Dakota Access Pipeline: Environmental Impact Statement Study and Controversy

2023-12-15 10:51:57

BISMARCK — The U.S. Army Corps of Engineers has closed the public comment period on the draft environmental impact statement study for the Dakota Access Pipeline.

The end of the comment period on Wednesday, Dec. 13, inches the Corps slightly closer to a final assessment in which the fate of the $3.8 billion, nearly 1,200-mile-long pipeline will be decided.

Since the draft was released in September,

North Dakota Gov. Doug Burgum has been leading what he says is “an all-of-government approach” to laying out the case for keeping the pipeline operating.

The Standing Rock Sioux Tribe — whose reservation is near the pipeline’s river crossing — continues to voice opposition to DAPL. North Dakota Native Vote, the Dakota Resource Council and others have, as well.

A federal judge in March 2020 revoked a federal permit that gave Energy Transfer — the company that built and operates the pipeline — an easement to cross the Missouri River in southern North Dakota and ordered the environmental study. The pipeline, which went into service in June 2017, has been allowed to continue operating in the meantime. It has the capacity to transport up to 750,000 barrels of oil a day from western North Dakota to a distribution point in Illinois, and Energy Transfer has said there are plans to expand this to 1.1 million barrels.

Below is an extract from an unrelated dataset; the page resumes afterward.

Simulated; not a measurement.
{"formula": "La4Y15Sc", "space_group": "P4/mmm", "property": "Bader charges", "method": {"name": "r²SCAN, with Bader's analysis of the density", "program": "our DFT code", "known_error": "In our tests on over 100 crystals, our DFT code's and VASP's mean charges of an element differed by 0.01 e in the median, and by about 0.3 e at most, in perchlorates, where our DFT code's match a calculation with all the electrons."}, "notes": ["Sites are numbered by element in the order of the structure's list, and are given only where an element's atoms differ by 0.05 e or more.", "A Bader charge is not an oxidation state: in a salt it's usually smaller, and in an alloy it also counts how the atoms share the space.", "Our own script averages the atoms' charges, and gives any maximum of the density on a bond between two like atoms of a non-metal or metalloid to those atoms.", "Electrons between the atoms, as in an electride, count as an atom's unless the density has a maximum there.", "The remaining notes are on the crystal's structure and ground state.", "r²SCAN can give a metal moments that are too large, or that the real one lacks, and can choose the wrong order."], "caution": "The crystal's structure or ground state is in some doubt; see the notes after the results.", "structure": {"cell": {"a": 5.105, "c": 26.16}, "sites": [["La", "2g", 0, 0, 0.1956], ["La", "2g", 0, 0, 0.3985], ["Y", "1c", 0.5, 0.5, 0], ["Y", "2e", 0, 0.5, 0.5], ["Y", "2h", 0.5, 0.5, 0.1947], ["Y", "2h", 0.5, 0.5, 0.3983], ["Y", "4i", 0, 0.5, 0.094], ["Y", "4i", 0, 0.5, 0.2968], ["Sc", "1a", 0, 0, 0]], "relaxed_in": "r²SCAN", "starting_structure": "a calculated one from the Alexandria database"}, "values": {"mean_charges_e": {"La": -0.07, "Y": 0.08, "Sc": -0.81}, "charges_of_unlike_sites_e": {"La1": -0.1, "La2": -0.03, "Y1": 0.13, "Y2": 0.11, "Y3": -0.17, "Y4": -0.19, "Y5": 0.26, "Y6": 0.12}, "mean_basin_volumes_Å3": {"La": 37.5, "Y": 33.0, "Sc": 36.8}, "electrons_outside_the_atoms_per_formula_unit": 0.07}, "ground_state": {"method": "r²SCAN", "program": "our DFT code", "energy_above_hull_meV_per_atom": 36, "magnetic_order": "antiferromagnetic"}, "notes_on_the_results": {"notes": ["The density has maxima away from the nuclei, whose 0.07 electrons per formula unit belong to no atom.", "The remaining notes are on the crystal's structure and ground state.", "In its magnetic order, a distortion shifts atoms by up to 0.05 Å, which is averaged out in the structure that is given."]}, "run_times": {"this_property": ["Our DFT code, r²SCAN single point with Bader charges, with its SCF unconverged (40 atoms, 160 k-points, spin-polarised): 2.1 h on 16 vCPUs (AMD EPYC).", "Our DFT code, r²SCAN single point with Bader charges (40 atoms, 160 k-points, spin-polarised): 93 min on 32 vCPUs (Intel Xeon).", "Together these used 84 vCPU-hours."]}}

The pipeline crosses just upstream of the Standing Rock Sioux Tribe’s reservation. The tribe draws its water from the Missouri River and has expressed concerns over potential pollution from the pipeline. Supporters of the project argue that the pipeline has been operating safely. The judge in the case said the permit required a more extensive review than what had been conducted prior to its 2017 approval.

Protests around the pipeline garnered national and international attention after thousands gathered at the river crossing site over the course of six months in 2016-17. The demonstrations resulted in hundreds of arrests.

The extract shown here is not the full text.